* [Task brief]:
Do these statements agree with the text about dating across Europe below: (a) the British had two decades of open travel within the European Union; (b) the writer meets the suitors through Instagram; (c) the leg of the trip that starts in Rome ends in Barcelona? Reply yes or no for each and quote the words that decide it.

We dated our way across Europe in 4 days to find the secret of romance
Oobah Butler embarks upon a four-day, four-country Euro odyssey in the name of love
British men go together with romance like Coco Pops and toothpaste; like Angel Delight and olive oil – we do it worse than anybody.
Where French guys can cook, we can upgrade your desktop to Windows 10. Where Spanish men can dance, we can recite every service station on the M1. We’re a bunch of well-meaning nitwits who learned their trade watching Love Actually, bumbling their way through relationships, saying all the wrong things at the wrong times. The worst part is, we had four decades of open travel within the European Union to put that right. Four decades of drinking in the same bars and sharing the same food as the most romantic people on Earth. Yet we didn’t bother picking up their languages, let alone the language of love.
Now, it’s 2018, we’re on the cusp of kissing Europe goodbye and staring into a sexless abyss. But what if I told you it didn’t have to be this way? What about, if on the eve of our hard and fast Brexit, I’ve devised a way of gleaning all we can from our neighbours before it’s too late?
And what if I told you it requires an epic quest?
It will not be straightforward though, dear reader. This trip is about as complicated and insane as, well, Brexit itself. A 3,000-mile, four countries in four nights, planes, trains and automobiles tour of Europe. It is Paris to Amsterdam, Amsterdam to Rome, Rome to Barcelona and Barcelona to London. It is going on a date with a local in each place. Meeting my suitors through Instagram, I’ll learn each city’s ways of love so that we, British men, can be saved.

* [Given data]:

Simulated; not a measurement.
{"formula": "ScMn2Al", "space_group": "P4mm", "property": "electric field gradients and quadrupole couplings", "method": {"name": "r²SCAN", "program": "dft", "known_error": "In our tests on 74 crystals, none a known magnet or with a U, 83 quadrupole couplings lay typically 10% from the measured ones, but small ones can be far off, and in four salts with nearly degenerate d orbitals Fe's Mössbauer splittings were mostly 1.6 to 3 times too large."}, "notes": ["The gradients are for atoms at rest. Vzz is the tensor's principal value of largest size. A coupling is the size of eQVzz/h, for the isotope's tabulated quadrupole moment Q (Stone, IAEA, INDC(NDS)-0833, 2021). A site's number counts its element's sites in the structure's order.", "The gradients are those of the magnetic state, whose order, uneven filling of the orbitals or slight distortion can give a site a gradient or an asymmetry that the structure's symmetry forbids. Where it makes a site's atoms differ, the largest is given. An NQR line leaves out the hyperfine field of that order, which would split it.", "The remaining notes are on the crystal's structure and ground state.", "r²SCAN can give a metal moments that are too large, or that the real one lacks, and can choose the wrong order.", "r²SCAN's large moments on Mn made several metals' volumes over 5% too large in our tests."], "caution": "Some of these results are doubtful; see the notes after them.", "values": {"sites": {"Sc": {"Vzz_1e21_V_per_m2": -0.04}, "Mn1": {"Vzz_1e21_V_per_m2": -0.25, "asymmetry": 0.0, "isotope": "55Mn", "quadrupole_coupling_size_MHz": 1.99, "highest_NQR_line_MHz": 0.598}, "Mn2": {"Vzz_1e21_V_per_m2": 0.28, "asymmetry": 0.0, "isotope": "55Mn", "quadrupole_coupling_size_MHz": 2.26, "highest_NQR_line_MHz": 0.677}, "Al": {"Vzz_1e21_V_per_m2": -1.79, "asymmetry": 0.0, "Vzz_axis": "along c", "isotope": "27Al", "quadrupole_coupling_size_MHz": 6.33, "highest_NQR_line_MHz": 1.9}}}, "structure": {"cell": {"a": 3.063, "c": 7.1}, "sites": [["Sc", "1a", 0, 0, 0], ["Mn", "1a", 0, 0, 0.4737], ["Mn", "1b", 0.5, 0.5, 0.2713], ["Al", "1b", 0.5, 0.5, 0.6997]], "relaxed_in": "r²SCAN", "starting_structure": "a calculated one from the Alexandria database"}, "ground_state": {"method": "r²SCAN", "program": "dft", "energy_above_hull_meV_per_atom": 81, "magnetic_order": "antiferromagnetic"}, "notes_on_the_results": {"notes": ["By Löwdin's projections, Al's p orbital along the axis of Vzz holds 1.08 electrons, and the two across it 0.84 each on average. These counts move charge from anions to cations, so they compare only between sites with like neighbours, and to about 0.03 electron. In our tests such counts followed large changes of a gradient, but not always those of about 10%.", "At Sc, Mn1 and Mn2, a coarser mesh of k-points may change the gradient by up to a quarter, or by 0.04 × 10²¹ V/m² where it is small.", "At Sc the asymmetry comes out as 0.00, and 45Sc's coupling and highest NQR line as 0.208 and 0.045 MHz. Only Vzz is given as a value, and it shows only that the gradient is near zero, since in a metal so small a one may be mostly the k-mesh's noise."]}, "run_times": {"this_property": ["r²SCAN single point with electric field gradients, 2 runs (8 atoms, spin-polarised): 37 s (1,350 k-points) and 83 s (2,888 k-points) on 16 vCPUs (Intel Xeon).", "r²SCAN single point (8 atoms, 676 k-points, spin-polarised): 72 s on 4 vCPUs (Intel Xeon).", "Together these used 37 vCPU-minutes."]}}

* [Answer to the problem]:
(a) No: "we had four decades of open travel within the European Union". (b) Yes: "Meeting my suitors through Instagram". (c) Yes: "Rome to Barcelona".